# PROBLEM
According to the text on PID 1 processes and signals, which command can be run in another shell to verify that sleep infinity is in its own pid namespace?

As already mentionned in this topic, a process that runs with PID 1 in its own pid namespace inherits a specific behaviour on how to deal with SIGINT
and SIGTERM
which is to ignore them.
This is precisely what happens when running a docker container, but not limited to it.
For example, run this command in a shell as root :
# unshare --pid --fork --mount-proc sleep infinity
This runs a sleep infinity
command in its own pid namespace. You can verify it running the lsns
command in another shell.
# lsns
NS TYPE NPROCS PID USER COMMAND
4026532363 pid 1 292 root sleep infinity
If you tries to send a SIGINT
to this process (with Ctrl+C
in the first shell, or with the kill -s SIGINT <PID>
command in the second shell), it will has no effect.
If you want to get rid of this process, you have to hard-kill it with kill -s SIGKILL <PID>
command in the second shell.
You can check that this process was running with PID 1 in its pid namespace running the ps
command the same way.
# unshare --pid --fork --mount-proc ps
PID TTY TIME CMD
1 pts/0 00:00:00 ps
Essentially you can observe the same.

# EXTRACTED MATERIAL
Ga -6.827 -7.595 -1.661
Ga -6.808 -4.554 -1.658
Ga -6.822 -1.525 -1.674
Ga -6.812 -10.638 -1.647
O -5.832 -12.163 -1.353
O -5.837 -9.112 -1.355
O -5.829 -6.08 -1.372
O -11.96 -4.561 -1.38
O -5.828 -3.032 -1.339
Ga -10.057 -7.599 -1.066
Ga -3.918 -6.079 -1.054
Ga -10.048 -4.559 -1.055
Ga -3.937 -12.159 -1.028
Ga -3.929 -9.114 -1.041
Ga -3.911 -3.038 -1.049
Ga -3.917 -0.01 -1.045
O -2.043 -9.108 -0.364
O -8.178 -7.609 -0.372
O -2.041 -6.077 -0.37
O -8.156 -4.554 -0.371
O -2.031 -3.037 -0.35
O -10.224 -6.092 0.346
O -4.081 -4.558 0.339
O -4.105 -10.62 0.376
O -4.093 -7.593 0.375
Ga -2.196 -7.607 1.038
Ga -2.215 -10.636 1.056
Ga -2.203 -4.561 1.06
O -6.45 -6.115 1.32
O -6.433 -9.122 1.377
Ga -5.44 -10.632 1.674
Ga -5.435 -7.606 1.678
O -2.541 -12.165 2.209
O -2.549 -9.119 2.209
O -2.482 -6.099 2.187
Ga -2.08 -12.158 3.98

A periodic cell (Ga67HgO102, charge +1, net moment 2 μB), relaxed in HSE06:
170
Lattice="-3.3507 -4.5598 -11.2842 -1.3888 -12.1593 5.641 -10.8679 6.0797 -5.6454" pbc="T T T"
Ga -13.52 1.516 -15.264
O -13.054 -4.563 -13.496
O -13.072 -1.52 -13.494
O -13.05 1.524 -13.492
Ga -10.171 -0.017 -12.95
Ga -10.172 -3.049 -12.949
O -9.183 -4.567 -12.658
O -9.182 -1.532 -12.657
Ga -13.405 -6.08 -12.339
Ga -13.395 -3.044 -12.34
Ga -13.39 0.004 -12.337
O -11.515 -3.04 -11.653
O -11.512 -0.002 -11.652
O -11.511 -6.087 -11.65
O -5.386 -4.565 -11.647
O -13.572 -7.603 -10.93
O -7.436 -6.082 -10.942
O -13.569 -4.558 -10.937
O -7.438 -3.049 -10.923
O -13.564 -1.519 -10.932
Ga -11.691 -10.656 -10.255
Ga -11.689 -4.545 -10.259
Ga -11.694 -7.599 -10.245
Ga -5.548 -6.079 -10.247
Ga -5.547 -3.047 -10.237
Ga -11.681 -1.516 -10.241
Ga -11.689 1.517 -10.238
O -9.769 -7.601 -9.855
O -3.641 -6.083 -9.911
O -9.78 -4.543 -9.925
O -9.772 -1.516 -9.915
O -9.776 1.512 -9.92
Ga -8.796 -9.142 -9.691
Ga -8.796 -6.06 -9.694
Ga -8.78 -3.03 -9.628
Ga -8.785 -0.002 -9.618
O -12.024 -12.166 -9.082
O -12.048 -9.137 -9.111
O -5.909 -7.6 -9.086
O -12.051 -6.062 -9.113
O -5.893 -4.565 -9.082
O -12.029 -3.034 -9.085
O -5.893 -1.529 -9.078
O -12.029 0.002 -9.083
O -12.002 3.046 -9.085
O -8.323 -12.197 -7.851
O -8.241 -9.278 -7.92
O -8.244 -5.921 -7.921
O -8.324 -3.002 -7.852
O -8.319 0.019 -7.849
Ga -5.436 -13.681 -7.305
Ga -5.44 -10.647 -7.307
Ga -11.642 -9.173 -7.337
Ga -5.364 -7.6 -7.347
Ga -11.644 -6.026 -7.338
Ga -5.442 -4.557 -7.306
Ga -11.57 -3.023 -7.311
Ga -5.442 -1.521 -7.304
Ga -11.568 0.008 -7.309
Ga -11.565 3.043 -7.305
O -10.724 -7.599 -7.101
O -4.448 -12.162 -7.018
O -10.578 -10.641 -7.028
O -4.438 -9.133 -7.018
O -4.436 -6.066 -7.017
O -10.583 -4.556 -7.03
O -4.453 -3.04 -7.014
O -10.577 -1.509 -7.019
O -10.576 1.525 -7.019
O -10.573 4.561 -7.029
Ga -8.66 -13.716 -6.688
Ga -8.671 -10.734 -6.662
Hg -8.687 -7.6 -6.675
Ga -8.677 -4.466 -6.664
Ga -2.55 -3.04 -6.686
Ga -8.668 -1.484 -6.688
Ga -8.668 1.528 -6.68
O -6.774 -13.688 -6.003
O -6.769 -10.654 -5.993
O -12.921 -9.13 -6.001
O -6.677 -7.599 -5.977
O -12.923 -6.068 -6.001
O -6.773 -4.547 -5.996
O -6.78 -1.513 -6.004
O -6.779 1.522 -5.998
O -8.828 -12.181 -5.275
O -2.7 -4.56 -5.282
O -8.834 -3.017 -5.277
O -2.7 -1.519 -5.28
O -8.832 0.008 -5.281
O -8.828 3.041 -5.281
O -8.813 -9.239 -5.224
O -8.816 -5.959 -5.225
Ga -6.924 -12.181 -4.59
Ga -13.071 -7.597 -4.605
Ga -6.903 -6.04 -4.55
Ga -6.93 -3.02 -4.597
Ga -6.942 0.006 -4.592
Ga -6.942 3.035 -4.592
Ga -6.899 -9.163 -4.547
O -5.027 -15.204 -4.268
O -5.019 -12.166 -4.265
O -5.008 -9.127 -4.264
O -11.129 -7.596 -4.324
O -5.012 -6.08 -4.266
O -11.168 -4.543 -4.279
O -5.025 -3.038 -4.266
O -11.163 -1.512 -4.274
O -5.033 -0.001 -4.27
O -11.161 1.524 -4.27
Ga -4.036 -13.688 -3.976
Ga -4.021 -10.653 -3.977
Ga -4.02 -7.603 -3.98
Ga -4.031 -4.553 -3.984
Ga -10.178 -3.027 -3.976
Ga -4.041 -1.516 -3.985
Ga -10.174 0.004 -3.982
Ga -10.166 3.04 -3.986
Ga -10.204 -9.131 -3.948
Ga -10.207 -6.059 -3.947
O -7.278 -7.6 -3.455
O -7.27 -10.664 -3.421
O -7.271 -4.536 -3.426
O -7.283 -1.516 -3.44
O -7.287 1.519 -3.435
O -3.575 -13.682 -2.201
O -3.575 -10.646 -2.201
O -9.71 -9.113 -2.198
O -3.578 -7.603 -2.205
O -9.709 -6.076 -2.198
O -3.576 -4.561 -2.212
O -9.71 -3.041 -2.208
O -3.572 -1.524 -2.215
O -3.574 1.503 -2.211
Ga -6.829 -7.599 -1.666
Ga -6.821 -4.552 -1.652
Ga -6.827 -1.521 -1.669
Ga -6.822 -10.645 -1.642
O -5.838 -12.166 -1.367
O -5.838 -9.118 -1.384
O -5.838 -6.079 -1.386
O -11.965 -4.561 -1.38
O -5.834 -3.035 -1.349
Ga -3.921 -6.084 -1.059
Ga -3.914 -3.042 -1.067
Ga -3.919 -0.01 -1.059
Ga -3.937 -12.162 -1.042
Ga -3.926 -9.121 -1.048
Ga -10.059 -7.596 -1.036
Ga -10.058 -4.553 -1.042
O -2.039 -9.116 -0.364
O -8.167 -7.6 -0.368
O -2.04 -6.076 -0.364
O -8.162 -4.555 -0.361
O -2.037 -3.04 -0.364
O -4.088 -4.56 0.34
O -4.097 -10.635 0.362
O -4.092 -7.597 0.358
O -10.224 -6.087 0.355
Ga -2.215 -10.63 1.049
Ga -2.205 -7.598 1.045
Ga -2.2 -4.565 1.037
O -6.421 -9.126 1.368
O -6.429 -6.099 1.357
Ga -5.434 -10.643 1.66
Ga -5.429 -7.613 1.656
O -2.523 -12.162 2.201
O -2.55 -9.115 2.206
O -2.546 -6.078 2.202
Ga -2.086 -12.158 3.981

A periodic cell (Ga67HgO102, charge +1, net moment 2 μB), relaxed in HSE06:
170
Lattice="-3.3507 -4.5598 -11.2842 -1.3888 -12.1593 5.641 -10.8679 6.0797 -5.6454" pbc="T T T"
Ga -13.519 1.518 -15.263
O -13.054 -4.562 -13.496
O -13.071 -1.518 -13.494
O -13.05 1.526 -13.492
Ga -10.172 -3.047 -12.948
Ga -10.17 -0.015 -12.95
O -9.182 -4.565 -12.658
O -9.181 -1.531 -12.656
Ga -13.404 -6.078 -12.339
Ga -13.394 -3.043 -12.34
Ga -13.39 0.005 -12.337
O -11.514 -3.038 -11.653
O -11.511 -0.001 -11.652
O -11.51 -6.086 -11.65
O -5.386 -4.564 -11.647
O -13.572 -7.602 -10.93
O -7.435 -6.081 -10.942
O -13.568 -4.557 -10.937
O -7.438 -3.048 -10.923
O -13.563 -1.517 -10.932
Ga -11.69 -10.654 -10.254
Ga -11.689 -4.543 -10.259
Ga -11.693 -7.598 -10.245
Ga -5.547 -6.077 -10.246
Ga -5.547 -3.046 -10.237
Ga -11.681 -1.514 -10.241
Ga -11.688 1.518 -10.238
O -9.768 -7.6 -9.855
O -3.64 -6.081 -9.911
O -9.779 -4.542 -9.925
O -9.771 -1.515 -9.915
O -9.775 1.513 -9.92
Ga -8.795 -9.141 -9.69
Ga -8.796 -6.058 -9.694
Ga -8.78 -3.028 -9.628
Ga -8.784 -0.001 -9.618
O -12.023 -12.165 -9.081
O -12.047 -9.136 -9.111
O -5.908 -7.599 -9.086
O -12.05 -6.06 -9.113
O -5.892 -4.563 -9.082
O -12.028 -3.032 -9.085
O -5.892 -1.528 -9.078
O -12.028 0.004 -9.083
O -12.002 3.047 -9.085
O -8.322 -12.196 -7.851
O -8.24 -9.277 -7.92
O -8.243 -5.92 -7.921
O -8.323 -3.001 -7.852
O -8.318 0.02 -7.849
Ga -5.435 -13.679 -7.305
Ga -5.439 -10.645 -7.307
Ga -11.641 -9.172 -7.337
Ga -5.363 -7.598 -7.347
Ga -11.643 -6.024 -7.338
Ga -5.441 -4.555 -7.306
Ga -11.569 -3.022 -7.311
Ga -5.441 -1.52 -7.304
Ga -11.568 0.01 -7.309
Ga -11.564 3.044 -7.305
O -10.723 -7.597 -7.1
O -4.447 -12.161 -7.018
O -10.577 -10.639 -7.028
O -4.438 -9.132 -7.018
O -4.435 -6.065 -7.017
O -10.582 -4.555 -7.03
O -4.452 -3.038 -7.014
O -10.577 -1.508 -7.019
O -10.575 1.526 -7.019
O -10.572 4.563 -7.029
Ga -8.66 -13.715 -6.688
Ga -8.67 -10.732 -6.662
Hg -8.686 -7.598 -6.675
Ga -8.676 -4.464 -6.664
Ga -2.549 -3.038 -6.686
Ga -8.667 -1.482 -6.688
Ga -8.667 1.529 -6.679
O -6.773 -13.687 -6.002
O -6.768 -10.653 -5.993
O -12.92 -9.129 -6.001
O -6.676 -7.598 -5.976
O -12.922 -6.066 -6.001
O -6.772 -4.546 -5.996
O -6.779 -1.512 -6.004
O -6.778 1.524 -5.998
O -8.828 -12.179 -5.275
O -2.699 -4.558 -5.282
O -8.833 -3.016 -5.277
O -2.7 -1.518 -5.279
O -8.831 0.009 -5.281
O -8.827 3.043 -5.281
O -8.812 -9.238 -5.224
O -8.815 -5.958 -5.225
Ga -6.924 -12.18 -4.59
Ga -13.07 -7.596 -4.604
Ga -6.929 -3.018 -4.597
Ga -6.941 0.007 -4.592
Ga -6.941 3.036 -4.592
Ga -6.898 -9.162 -4.547
Ga -6.902 -6.039 -4.55
O -5.026 -15.203 -4.268
O -5.018 -12.165 -4.265
O -5.007 -9.126 -4.263
O -11.128 -7.595 -4.324
O -5.011 -6.079 -4.266
O -11.167 -4.542 -4.279
O -5.024 -3.036 -4.266
O -11.162 -1.511 -4.274
O -5.032 0.001 -4.269
O -11.161 1.525 -4.27
Ga -4.036 -13.687 -3.976
Ga -4.021 -10.651 -3.977
Ga -4.019 -7.601 -3.98
Ga -4.03 -4.552 -3.984
Ga -10.177 -3.026 -3.976
Ga -4.04 -1.515 -3.985
Ga -10.173 0.006 -3.982
Ga -10.165 3.041 -3.986
Ga -10.203 -9.13 -3.948
Ga -10.207 -6.058 -3.947
O -7.277 -7.599 -3.455
O -7.269 -10.662 -3.421
O -7.27 -4.534 -3.426
O -7.282 -1.515 -3.44
O -7.286 1.52 -3.435
O -3.574 -13.681 -2.201
O -3.574 -10.644 -2.201
O -9.709 -9.111 -2.197
O -3.577 -7.602 -2.205
O -9.708 -6.075 -2.198
O -3.575 -4.56 -2.212
O -9.71 -3.039 -2.208
O -3.571 -1.523 -2.215
O -3.573 1.505 -2.211
Ga -6.828 -7.597 -1.666
Ga -6.82 -4.55 -1.652
Ga -6.826 -1.52 -1.669
Ga -6.821 -10.643 -1.642
O -5.838 -12.164 -1.367
O -5.837 -9.116 -1.384
O -5.837 -6.077 -1.386
O -11.964 -4.559 -1.38
O -5.833 -3.034 -1.349
Ga -3.92 -6.083 -1.059
Ga -3.913 -3.04 -1.067
Ga -3.918 -0.009 -1.059
Ga -3.937 -12.161 -1.042
Ga -3.925 -9.119 -1.048
Ga -10.058 -7.595 -1.036
Ga -10.057 -4.552 -1.042
O -2.039 -9.114 -0.364
O -8.166 -7.599 -0.368
O -2.039 -6.074 -0.364
O -8.161 -4.554 -0.36
O -2.036 -3.038 -0.363
O -4.088 -4.558 0.34
O -4.096 -10.634 0.362
O -4.091 -7.596 0.358
O -10.223 -6.086 0.355
Ga -2.214 -10.628 1.05
Ga -2.205 -7.597 1.045
Ga -2.199 -4.563 1.037
O -6.421 -9.124 1.368
O -6.428 -6.097 1.357
Ga -5.433 -10.641 1.66
Ga -5.428 -7.611 1.656
O -2.522 -12.16 2.201
O -2.549 -9.114 2.206
O -2.545 -6.077 2.202
Ga -2.085 -12.157 3.981

A periodic cell (Ga67HgO102, net moment 1 μB), relaxed in HSE06:
170
Lattice="-3.3507 -4.5598 -11.2842 -1.3888 -12.1593 5.641 -10.8679 6.0797 -5.6454" pbc="T T T"
Ga -13.52 1.512 -15.268
O -13.058 -4.565 -13.5
O -13.078 -1.522 -13.494
O -13.055 1.519 -13.494
Ga -10.18 -3.052 -12.946
Ga -10.181 -0.019 -12.946
O -9.182 -4.566 -12.675
O -9.193 -1.536 -12.655
Ga -13.401 -6.085 -12.345
Ga -13.409 -3.046 -12.342
Ga -13.407 0 -12.337
O -11.513 -6.087 -11.661
O -5.379 -4.561 -11.66
O -11.532 -3.034 -11.661
O -11.529 -0.008 -11.652
O -7.431 -6.075 -10.957
O -13.557 -7.605 -10.939
O -13.576 -4.556 -10.94
O -7.437 -3.053 -10.922
O -13.583 -1.52 -10.931
Ga -11.688 -10.655 -10.255
Ga -11.697 -4.539 -10.264
Ga -11.672 -7.594 -10.248
Ga -5.549 -6.078 -10.247
Ga -5.53 -3.041 -10.249
Ga -11.697 -1.513 -10.243
Ga -11.7 1.515 -10.236
O -9.799 -4.519 -9.972
O -9.751 -7.577 -9.853
O -3.636 -6.088 -9.922
O -9.789 -1.511 -9.919
O -9.804 1.5 -9.9
Ga -8.794 -9.133 -9.668
Ga -8.776 -6.015 -9.671
Ga -8.789 -3.023 -9.633
Ga -8.791 -0.003 -9.619
O -12.027 -12.166 -9.08
O -12.044 -9.134 -9.116
O -5.903 -7.602 -9.086
O -12.056 -6.058 -9.12
O -5.832 -4.55 -9.104
O -12.046 -3.028 -9.087
O -5.871 -1.534 -9.078
O -12.055 0.001 -9.081
O -12.016 3.046 -9.083
O -8.162 -5.77 -7.994
O -8.251 -9.31 -7.914
O -8.325 -2.949 -7.864
O -8.337 -12.193 -7.832
O -8.325 0.03 -7.848
Ga -5.445 -10.654 -7.303
Ga -11.642 -9.17 -7.336
Ga -5.394 -7.603 -7.33
Ga -11.636 -6.025 -7.345
Ga -5.453 -4.56 -7.317
Ga -11.572 -3.019 -7.316
Ga -5.436 -1.526 -7.303
Ga -11.579 0.013 -7.312
Ga -11.567 3.044 -7.307
O -10.74 -7.599 -7.098
O -4.441 -12.167 -7.026
O -10.596 -10.646 -7.017
O -4.447 -9.135 -7.025
O -4.447 -6.071 -7.022
O -10.586 -4.547 -7.044
O -4.45 -3.045 -7.014
O -10.588 -1.501 -7.02
O -10.584 1.525 -7.014
O -10.573 4.56 -7.029
Ga -8.666 -13.71 -6.677
Hg -8.685 -7.584 -6.74
Ga -8.651 -4.471 -6.726
Ga -2.552 -3.044 -6.686
Ga -8.672 -1.475 -6.688
Ga -8.67 1.531 -6.678
Ga -8.68 -10.711 -6.623
O -6.765 -13.698 -6.004
O -6.754 -10.687 -5.985
O -12.928 -9.137 -6
O -6.688 -7.611 -5.966
O -12.919 -6.064 -6.004
O -6.757 -4.523 -5.99
O -6.773 -1.5 -6.004
O -6.774 1.522 -5.991
O -8.829 -12.219 -5.264
O -2.711 -4.562 -5.282
O -8.83 -3.011 -5.295
O -2.694 -1.52 -5.28
O -8.834 0.011 -5.281
O -8.828 3.037 -5.276
O -8.811 -5.949 -5.24
O -8.8 -9.368 -5.145
Ga -6.915 -12.183 -4.586
Ga -13.059 -7.604 -4.606
Ga -6.928 -6.054 -4.57
Ga -6.933 -3.026 -4.608
Ga -6.938 0.004 -4.594
Ga -6.941 3.035 -4.59
Ga -6.946 -9.174 -4.543
O -5.004 -15.2 -4.282
O -5.001 -12.177 -4.269
O -5.029 -9.129 -4.259
O -11.124 -7.612 -4.315
O -5.028 -6.079 -4.263
O -11.165 -4.555 -4.282
O -5.024 -3.03 -4.264
O -11.16 -1.523 -4.28
O -5.028 0.005 -4.265
O -11.163 1.518 -4.274
Ga -4.013 -13.69 -3.979
Ga -4.035 -10.648 -3.978
Ga -10.186 -9.156 -3.955
Ga -4.045 -7.605 -3.98
Ga -10.185 -6.072 -3.972
Ga -4.045 -4.555 -3.982
Ga -10.168 -3.04 -3.994
Ga -4.035 -1.513 -3.987
Ga -10.178 -0.003 -3.984
Ga -10.17 3.033 -3.986
O -7.221 -10.693 -3.395
O -7.291 -7.602 -3.443
O -7.269 -4.538 -3.43
O -7.283 -1.518 -3.444
O -7.289 1.517 -3.435
O -3.564 -13.687 -2.201
O -3.582 -10.644 -2.2
O -9.721 -9.115 -2.188
O -3.59 -7.602 -2.204
O -9.71 -6.079 -2.207
O -3.585 -4.56 -2.21
O -9.707 -3.044 -2.221
O -3.568 -1.523 -2.219
O -3.574 1.509 -2.206
Ga -6.829 -7.602 -1.665
Ga -6.817 -4.554 -1.66
Ga -6.824 -1.522 -1.673
Ga -6.805 -10.654 -1.624
O -5.837 -9.117 -1.365
O -5.838 -6.081 -1.383
O -11.956 -4.563 -1.389
O -5.834 -3.036 -1.353
O -5.825 -12.178 -1.346
Ga -3.927 -6.082 -1.052
Ga -10.048 -4.556 -1.053
Ga -3.917 -3.036 -1.061
Ga -3.917 -0.009 -1.057
Ga -3.927 -12.166 -1.041
Ga -3.927 -9.119 -1.043
Ga -10.057 -7.596 -1.043
O -2.041 -9.113 -0.365
O -8.168 -7.603 -0.366
O -2.046 -6.076 -0.364
O -8.156 -4.555 -0.367
O -2.037 -3.042 -0.364
O -4.091 -4.559 0.346
O -4.094 -10.633 0.366
O -4.094 -7.596 0.369
O -10.219 -6.09 0.35
Ga -2.208 -10.634 1.046
Ga -2.205 -7.602 1.045
Ga -2.205 -4.566 1.042
O -6.431 -6.092 1.35
O -6.421 -9.119 1.376
Ga -5.431 -10.635 1.665
Ga -5.431 -7.601 1.676
O -2.522 -12.166 2.195
O -2.547 -9.12 2.205
O -2.534 -6.086 2.201
Ga -2.08 -12.159 3.973
Ga -2.08 -9.125 3.978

# TASK RESPONSE
lsns